On November 18, 2010 the “Tyler Clementi Higher Education Anti-Harassment Act” was introduced in Congress by Senator Frank R. Lautenberg and Rep. Rush Holt. It calls for all colleges and universities receiving federal assistance to have policies in place regarding harassment and that cyberbullying be included as a form of harassment. You can follow this legislation (Senate Bill 3960) on www.govtrack.us. You will receive email notices from GovTrack as the bill progresses through Congress. Although the bill wasn’t considered in the 2010 Congress, the sponsors will be re-introducing it during the 2011 Congress.
In New Jersey, invasion of privacy laws make it a crime to collect or view images depicting nudity or sexual contact involving another individual without consent, and to transmit or distribute such images. In January, 2011, a new law in New Jersey updated their 2001 bullying statute by requiring colleges to address the issue in their policies and student code of conduct. Additional legislation regarding bullying at school went into effect in August, 2011. See the details here: http://www.nytimes.com/2011/08/31/nyregion/bullying-law-puts-new-jersey-schools-on-spot.html
A memorial site has been set up on Facebook “In Honor of Tyler Clementi.” Tyler’s parents, Joe and Jane Clementi, have started a foundation in his name which will offer grants to programs that deal with gay teens, suicide prevention and bullying: www.thetylerclementifoundation.org. Tyler’s father eloquently commented that “To our college, high school and even middle-school youngsters, I would say this: You’re going to meet a lot of people in your lifetime. Some of these people you may not like. But just because you don’t like them, does not mean you have to work against them.”

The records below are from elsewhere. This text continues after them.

Simulation summary

According to r²SCAN, an O atom (bonded to 1 In and 3 Ga; to 1 In and 2 Ga without the defect; 2.72 Å from the defect) at interstitial H (charge -1; as H on metal; nearest metals Ga at 1.7 Å, Zn at 1.8 Å, Ga at 2.9 Å, Zn at 2.9 Å and Ga at 3.2 Å) in InGaZnO₄ with an amorphous structure (remark: such values missed their lab check; a learned potential made the glass; usually not the lowest form at this charge) has a quadrupole coupling C_Q of ¹⁷O of -1.34 MHz and a field-gradient asymmetry η of 0.36.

Crystal & Symmetry & Method & Calculated band gap [eV] \\
\hline
Au3IrSb4P8F48 & P-1, no. 2 & HSE06+D3 & 2.55 \\
KTi6O12 & C2/m & r²SCAN & 0.00 \\
LaV2CP2 & P4/mmm, no. 123 & r²SCAN & 0.00 \\
CsK5Mg6F18 & P4/mmm, no. 123 & HSE06 & 9.27 \\
SrHfP2 & R-3m, no. 166 & HSE06 & 0.00 \\
CdBe3Se4 & Pmn2_1, no. 31 & HSE06 & 3.59 \\
CuBeP & F-43m, no. 216 & HSEsol & 1.37 \\
Ba2LuGaSe5 & Cmc21 & HSE06 & 2.01 \\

First-principles data

## AlSb (No. 216), slip by 1/6[11-2] on the (111) plane, glide set, n-type, free carriers 10×10²⁰ /cm³
r²SCAN results
Burgers vector magnitude of the slip: 2.522 Å

## reaction Ru(cymene)(tmm)* + O* → Ru(CH2C(CH)CH2)(cymene)* + OH* on Ru(0001), cymene: p-cymene, tmm: trimethylenemethane
rev-vdW-DF2 results
remark: this method puts whole depositions too far uphill
reaction energy E_rxn, non-interacting separate adsorbates: -2.17 eV

## gas-phase dissociative ionization e⁻ + Si(iPr)3 → Si(iPr)2⁺ + iPr + 2 e⁻
ωB97M-V//ωB97X-D3(BJ) results
remark: not checked against measurements
thermochemical threshold Eth(0 K): 9.55 eV

## one Pd atom on a freestanding ML h-BN membrane with a single N-site vacancy (V_N)
rev-vdW-DF2 on r²SCAN+rVV10 geometries results
remark: the same calculation in r2SCAN+rVV10 missed its lab check
binding energy at the most stable site, relative to the free atom (positive = bound): 4.69 eV
energy at the penetration transition state, referenced to the free atom: -0.86 eV
lowest-energy-site energy with respect to an adatom on the pristine monolayer: -3.58 eV
energy of the penetration transition state referenced to the adatom on the pristine sheet: 0.25 eV

## Ni(EtCp)2 adsorbed on hydroxylated α-Al2O3(0001), with 15.3 bridging OH per nm², molecular adsorbate, areal density 0.73 nm⁻²
rev-vdW-DF2//r²SCAN+rVV10 results
remark: not checked against measurements
adsorption energy (negative if bound): -0.87 eV

## hydrogen interstitial (H_i) in amorphous Ga-Zn oxide with Ga:Zn = 1:2
HSE06 results
remark: a learned potential made the glass; not checked against measurements; in r2SCAN it would probably ionise first at some sites
standard deviation over sites of the lowest single-hop migration barrier for H moving between metal atoms, charge state -1: 0.33 eV

## reaction Co(iPr-amd)2(g) + 3/2 Al(CH3)2Cl(g) → CoAl(s) + 1/2 AlCl3(g) + 17/6 CH3CHCH2(g) + 2 CH3CN(g) + 2 HCN(g) + 9/2 CH4(g), iPr-amd: N,N'-diisopropylacetamidinate
rev-vdW-DF2 results
remark: this method missed its lab check, putting depositions too far uphill
reaction energy without zero-point or thermal corrections: 3.06 eV
reaction free energy at 200 °C with each gas at 1 bar: -4.43 eV
reaction free energy at 300 °C with each gas at 1 bar: -5.83 eV
reaction free energy at 400 °C with each gas at 1 bar: -7.21 eV

## EtCOOH adsorbed on bare CoSi2(111), ending in a Si-Co-Si trilayer, molecular adsorbate, areal density 0.91 nm⁻²
rev-vdW-DF2 results
remark: not checked against measurements; at best metastable, as a reacted form is lower in r2SCAN+rVV10
adsorption energy (negative if bound): -0.88 eV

DFT results

We ran rSCAN on cubic HgYAuGa [F-43m] (remark: doubtful) and found that its average Fermi velocity is 9.246 10⁵ m/s.
When InGaS2 [R3m] is calculated with HSE06+D3(BJ), the average volume per atom is 23.0 Å³/atom.
When GeSi9C2 [Pmm2] (+2.4% uniaxial strain along [100], other dimensions held) is calculated with revTPSS, the density of states within about 0.4 eV of the Fermi energy is 0.058 states/eV per atom.
When orthorhombic ordered Ba0.5Ca0.5NbB4 [Immm] is calculated with LDA (remark: doubtful: it includes the strain energy of another functional's geometry), the ΔEf is -0.44 eV/atom.
We ran HSE12s+SOC on PdPbF6 [R-3] (-2% biaxial strain in the (0001) plane) (remark: doubtful: it relaxed to a cell whose proportions differ from the given one's by over 8%) and found that its computed energy gap is 3.66 eV.
When Mo4IrPt3 [Amm2] is calculated with PBEsol, the average volume per atom is 14.8 Å³/atom.
We ran TPSS on orthorhombic Ir2RhAl3 [Cmmm] (-2% biaxial strain parallel to (001)) (remark: doubtful: the average over energy may be far from the value at the Fermi level itself, and can even change the other way) and found that its density of states within about 0.2 eV of the Fermi energy is 0.289 states/eV per atom.
We ran PET-OMAD-S (machine-learned potential) on cubic HfZn3 [Pm-3m] (constrained to the NbZn3 lattice) and found that its K0 is 118 GPa.
We ran HSE06 on tetragonal NaAlHfO4 [I-4] (constrained to the NaAlVO4 lattice) and found that its computed Eg^dir is 6.269 eV.
When BaSrCl2Br2 [P4mm] is calculated with PBEsol, the highest Gamma-point phonon wavenumber of the calculated cell is 179.4 cm⁻¹ and the ΔH_mix relative to SrClBr (P4/nmm) and BaClBr (P4/nmm) is 6.245 meV atom⁻¹.
We ran r2SCAN on trigonal Ca3YAl8 [P3m1] and found that its ΔEf is -0.40 eV/atom.
When orthorhombic MgSiPAs [I2_12_12_1] is calculated with LAK, the computed Eg^dir is 1.897 eV.
We ran rVV10 on CuAlTe2 [Pm] (remark: without LO-TO splitting) and found that its highest phonon wavenumber at q = 0 (without LO–TO splitting) is 322 cm⁻¹.
When wurtzite InSb (uniaxially strained by +0.75% along [0001]) is calculated with r2SCAN, the strain energy is 0.492 meV atom⁻¹ and the uniaxial stress (tension positive) is 0.571 GPa.
We ran HSE06 on Sc2In2O [R-3m] and found that its computed energy gap is 0.00 eV.
When NaHSe [R-3m] is calculated with mTASK, the electron band mass is 0.86 m₀.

If you or anyone you know is struggling, please know that there is help and people who are there to listen and provide support. Call 1-800-suicide and know that you are not alone.
See Ellen DeGeneres speak about Tyler Clementi’s tragic story and others below:
In addition to the loss of Tyler, four other teens decided to give in to the bullies and end their lives in September, 2010. Before posting that next mean or thoughtless message, think about Seth Walsh (13) of California, Billy Lucas (15) of Indiana, Asher Brown (13) of Texas, and Raymond Chase (19) of Rhode Island. Their passing has motivated the country to tackle bullying and cyberbullying in America’s schools.
Historical Note: Over 80 years ago, the U.S. Supreme Court described the right to privacy as:
“Your right to be let alone–the most comprehensive of rights and the right most valued by civilized men.” Olmstead v. United States (1928).